* Extract provided *
Determine all solutions to the following. $$ \lvert x+12\rvert +\lvert x-5\rvert =15.$$
How can I solve problems like this? Should I try graphing the function? Should I somehow consider various cases? Or should I square both sides and try to use identities like $|x-5|^2=(x-5)^2$?
On
I assume that you are just looking for real solutions. I see the real-analysis tag... So one way to do this would be to use the definition of absolute value. Recall that $$ \lvert x\rvert = \begin{cases} x & \text{if } x\geq 0 \\ -x & \text{if } x< 0\end{cases}. $$
1) Look for solution in $(-\infty, -12]$. Then you get $$ -12 - x + 5 - x = 15 \Rightarrow x = -11\quad\text{not in the right interval}. $$ So no solutions in the interval $(-\infty, -12]$.
2) Look for solutions in $(-12, 5]$. Then you get $$ x + 12 + 5 - x = 15. $$ No solution
3) Look for solutions in $(5, \infty)$. I will let you think about that one.
On
Draw a horizontal straight line, and call it the $x$-axis. Put a dot at the origin.
Put a big dot at $-12$. Put another big dot at $5$. Note that the distance between the two dots is $17$. If $x$ is any number, then $|x+12|=|x-(-12)|$ is the distance from $x$ to $-12$. Similarly, $|x-5|$ is the distance from $x$ to $5$.
Thus $|x+12|+|x-5|$ is the sum of the distances from $x$ to $-12$ and $5$.
This sum cannot be $15$, since $-12$ and $5$ are too far away from each other.
We know $|a+ib|=+\sqrt{a^2+b^2}$ where $a,b$ are real.
If we take $x$ to be real,
If $x<-12, -12-x+5-x=-7-2x=15\implies 2x=-22,x=-11$ which is impossible
If $-12\le x\le 5, x+12+(5-x)=17\ne 15$
If $x>5, x+12+x-5=15,2x=8,x=4$ which is impossible as $x>5$
If we allow complex values of $x,x=a+ib$(say) where $a,b$ are real.
So, $\sqrt{(a+12)^2+b^2}+\sqrt{(a-5)^2+b^2}=15$
As we know the locus of the points whose the sum of the distances from the two foci $(-12,0);(5,0)$ are constant(the length of the major axis ), is ellipse.
Now, we can simplify to find the equation of the ellipse.
Observe that the distance of the foci is $\sqrt{(-12-5)^2+(0-0)^2}=17>15=$ the length of the major axis.
So, there is no solution in real $(a,b)$

* Tasks to complete *
(A) For each statement, answer yes or no according to whether it agrees with the thread on the absolute value equation, and quote the words that decide it.
(i) The two big dots are 15 apart.
(ii) The interval $(-\infty, -12]$ contains no solutions.
(iii) The locus of points whose distances from the two foci have a constant sum is a hyperbola.
(B) Using the thread on the absolute value equation, answer these questions in full sentences.
(i) Which tag is mentioned right after the assumption that only real solutions are sought?
(ii) What is to be put at the origin of the $x$-axis?
(iii) Which value of $x$ is obtained in the case "If $x>5$" and then called impossible?

* Collected material *
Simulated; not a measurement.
{"formula": "MnCoSn4", "space_group": "I4/m", "property": "Bader charges", "method": {"name": "r²SCAN, with Bader's analysis of the density", "program": "our DFT code", "known_error": "In our tests on over 100 crystals, our DFT code's and VASP's mean charges of an element differed by 0.01 e in the median, and by about 0.3 e at most, in perchlorates, where our DFT code's match a calculation with all the electrons."}, "notes": ["A Bader charge is not an oxidation state: in a salt it's usually smaller, and in an alloy it also counts how the atoms share the space.", "Our own script averages the atoms' charges, and gives any maximum of the density on a bond between two like atoms of a non-metal or metalloid to those atoms.", "Electrons between the atoms, as in an electride, count as an atom's unless the density has a maximum there.", "The values leave out spin–orbit coupling.", "The remaining notes are on the crystal's structure and ground state.", "r²SCAN puts the magnetic metals Cr, Fe and Co too low in energy beside many of their compounds, so one that has been made can seem unstable, most of all where that element is among its competing phases. r²SCAN puts grey tin, the reference for Sn, about 0.1 eV per atom too far below white tin, the metal (against the real difference in Mehl et al., arXiv:2010.07168). So a metal's formation energy can be about 0.1 eV too high for each Sn atom, as our fit to measured intermetallics also finds, with a wide scatter. That changes its energy above the hull only where elemental Sn is a competing phase.", "r²SCAN can give a metal moments that are too large, or that the real one lacks, and can choose the wrong order."], "caution": "The crystal's structure or ground state is in some doubt; see the notes after the results.", "structure": {"cell": {"a": 6.48, "c": 11.56}, "sites": [["Mn", "2a", 0, 0, 0], ["Mn", "2b", 0, 0, 0.5], ["Co", "4e", 0, 0, 0.2337], ["Sn", "16i", 0.1581, 0.333, 0.3644]], "relaxed_in": "r²SCAN", "starting_structure": "a calculated one from the Alexandria database"}, "values": {"mean_charges_e": {"Mn": 0.48, "Co": -0.37, "Sn": -0.03}, "mean_basin_volumes_Å3": {"Mn": 14.1, "Co": 14.5, "Sn": 23.2}}, "ground_state": {"method": "r²SCAN", "program": "our DFT code", "energy_above_hull_meV_per_atom": 136, "magnetic_order": "ferrimagnetic"}, "notes_on_the_results": {"notes": ["The remaining notes are on the crystal's structure and ground state.", "The crystal's relaxation began in space group I4/mcm with 12 atoms in the primitive cell, and didn't keep that symmetry.", "Another structure of this formula, one from the Materials Project in space group I422, lies 10 meV per atom below the crystal.", "Against the structure on which the magnetic orders were first compared, the lowest one's relaxation strains the crystal by up to 2.1% and shifts atoms by up to 0.18 Å."]}, "run_times": {"this_property": ["Our DFT code, r²SCAN single point with Bader charges (12 atoms, 432 k-points, spin-polarised): 56 s on 16 vCPUs (AMD EPYC)."]}}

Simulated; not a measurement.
{"formula": "VPt9Al2", "space_group": "P4/mmm", "property": "relaxed structure and formation energy", "method": {"name": "r²SCAN", "program": "our DFT code", "known_error": "On magnetic metals in our tests, it missed measured formation enthalpies by 0.08 eV per atom and volumes by 2% on average. Its competing phases and elements may have used any of our builds. Put on one zero, their energies agreed within 0.13 meV per atom in nine of ten, but about one magnetic run in fifty ended in another state."}, "notes": ["A learned potential took the relaxation's first steps, and DFT finished it. No distortion of lower symmetry was looked for, except any that an order of spins or orbitals brings, so the crystal may be unstable against one.", "The values with spin–orbit coupling rest on a further run, with no atom moved and the spins started along c. All the others leave it out. In our tests on six compounds, our DFT code and VASP differed by 0.01 eV per atom on average in the coupling's effect on the formation energy.", "The hull is built from a list of measured and predicted phases of these elements, in the same method. Most of those were relaxed by a learned potential and then loosely by DFT, which in a few left the potential's cell as it was.", "In our tests the cohesive energies of 22 transition metals missed by 0.4 eV per atom on average, and a compound carries its elements' errors in proportion.", "The states at the Fermi level are averaged over about 0.1 eV.", "A label such as Pt1 counts that element's sites, in the structure's order.", "The formation energy is relative to bcc V, fcc Pt and fcc Al.", "Our list of phases has no other structure of this formula, so none was compared.", "A non-collinear magnetic order, of which none was calculated, may be lower.", "r²SCAN can give a metal moments that are too large, or that the real one lacks, and can choose the wrong order."], "caution": "Some of these results are doubtful; see the notes after them.", "values": {"formation_energy_eV_per_atom": -0.673, "energy_above_hull_meV_per_atom": 0, "cohesive_energy_eV_per_atom": 5.92, "band_gap_eV": 0.0, "states_at_fermi_level_per_eV_per_atom": 0.62, "unenhanced_sommerfeld_coefficient_mJ_per_K2_per_mol_of_atoms": 1.47, "density_g_per_cm3": 17.48, "volume_Å3_per_atom": 14.73, "magnetic_order": "ferromagnetic", "kind_of_order_is_decided_in_this_method": false, "net_moment_μB_per_formula_unit": 0.94, "formation_energy_with_spin_orbit_eV_per_atom": -0.651, "band_gap_with_spin_orbit_eV": 0.0, "states_at_fermi_level_with_spin_orbit_per_eV_per_atom": 0.59, "dimensions_of_bonding": 3, "is_polar": false, "nearest_neighbours_Å": {"Pt–Al": 2.73, "Pt–Pt": 2.74, "V–Pt": 2.74}, "neighbours": {"V": "12 Pt (8 at 2.74 and 4 at 2.75 Å) [cuboctahedron]", "Pt1": "8 Pt at 2.74 Å and 4 V at 2.75 Å [cuboctahedron]", "Pt2": "4 Al at 2.73 Å and 8 Pt (4 at 2.75 and 4 at 2.76 Å) [cuboctahedron]", "Pt3": "4 Al at 2.75 Å and 8 Pt at 2.76 Å [cuboctahedron]", "Pt4": "2 V at 2.74 Å, 8 Pt (2 at 2.74, 4 at 2.75 and 2 at 2.76 Å) and 2 Al at 2.79 Å [cuboctahedron]", "Al": "12 Pt (4 at 2.73, 4 at 2.75 and 4 at 2.79 Å) [cuboctahedron]"}, "shortest_distances_of_other_pairs_Å": {"Al–Al": 3.82, "V–V": 3.89, "V–Al": 3.93}, "lowest_mixture_of_other_formulas": [{"formula": "VPt6Al", "space_group": "P4/mmm", "share_of_atoms": 0.667, "formation_energy_eV_per_atom": -0.64, "structure_is_from": "Alexandria"}, {"formula": "Pt3Al", "space_group": "P4/mbm", "share_of_atoms": 0.333, "formation_energy_eV_per_atom": -0.736, "structure_is_from": "the Materials Project"}], "energy_above_that_mixture_meV_per_atom": -1}, "structure": {"cell": {"a": 3.89, "c": 11.676}, "sites": [["V", "1a", 0, 0, 0], ["Pt", "1c", 0.5, 0.5, 0], ["Pt", "2e", 0, 0.5, 0.5], ["Pt", "2h", 0.5, 0.5, 0.3328], ["Pt", "4i", 0, 0.5, 0.1649], ["Al", "2g", 0, 0, 0.3364]], "relaxed_in": "r²SCAN", "before_relaxation": {"source": "a calculated one, made by putting other elements into a structure from the Materials Project or the Crystallography Open Database and relaxing it with the learned potential PET-OMat", "space_group": "P4/mmm", "cell": {"a": 3.919, "c": 11.733}, "sites": [["V", "1a", 0, 0, 0], ["Pt", "1c", 0.5, 0.5, 0], ["Pt", "2e", 0, 0.5, 0.5], ["Pt", "2h", 0.5, 0.5, 0.3318], ["Pt", "4i", 0, 0.5, 0.163], ["Al", "2g", 0, 0, 0.3377]]}}, "notes_on_the_results": {"notes": ["Another state ties with parallel spins, which are shown by convention.", "The relaxed crystal is itself among the listed phases, one built by analogy with a form of VNi₉Al₂.", "The magnetic order is undecided, since the lowest states are too close to rank with confidence."]}, "run_times": {"relaxation_and_ground_state": ["The learned potential PET-OMat, first guess at the structure, which DFT may not use (12 atoms): 8 s on 4 vCPUs (Intel Xeon).", "Our DFT code, r²SCAN single point, 4 runs (spin-polarised): from 12 s (12 atoms, 50 k-points) to 3.0 min (48 atoms, 64 k-points, light settings) on 4 vCPUs, summing to 4.6 min.", "Our DFT code, r²SCAN single point, 2 runs (spin-polarised): 16 s (12 atoms, 486 k-points) and 34 s (24 atoms, 128 k-points, light settings) on 16 vCPUs (Intel Xeon).", "Our DFT code, r²SCAN relaxation, 2 runs (12 atoms, spin-polarised): 52 s (486 k-points, 4 steps) and 58 s (200 k-points, 5 steps) on 4 vCPUs (Intel Xeon).", "Our DFT code, r²SCAN single point (12 atoms, 256 k-points, light settings): 6 s on 4 vCPUs (AMD EPYC).", "Our DFT code, r²SCAN single point, 6 runs (spin-polarised): from 9 s (24 atoms, 128 k-points, light settings) to 2.7 min (48 atoms, 256 k-points) on 16 vCPUs (AMD EPYC), summing to 4.5 min.", "Our DFT code, r²SCAN relaxation, 4 runs (spin-polarised, 4 steps): from 28 s (12 atoms, 1,024 k-points) to 4.2 min (48 atoms, 256 k-points) on 16 vCPUs (AMD EPYC), summing to 7.7 min.", "Our DFT code, r²SCAN single point with band energies (12 atoms, 1,024 k-points, bands at 126 k-points, spin-polarised): 36 s on 16 vCPUs (AMD EPYC).", "Our DFT code, r²SCAN single point with density of states (12 atoms, 128 k-points, 1,024-point k-mesh for the density of states, spin-polarised): 14 s on 16 vCPUs (AMD EPYC).", "Our DFT code, r²SCAN+SOC single point with density of states (12 atoms, 128 k-points, 1,024-point k-mesh for the density of states): 39 s on 16 vCPUs (AMD EPYC).", "Together these used 4.3 vCPU-hours."]}}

* Answers to the tasks *
(A)
(i) No: "the distance between the two dots is $17$".
(ii) Yes: "So no solutions in the interval $(-\infty, -12]$."
(iii) No: "is ellipse".

(B)
(i) The real-analysis tag is mentioned.
(ii) A dot is to be put at the origin.
(iii) The value obtained is $x=4$.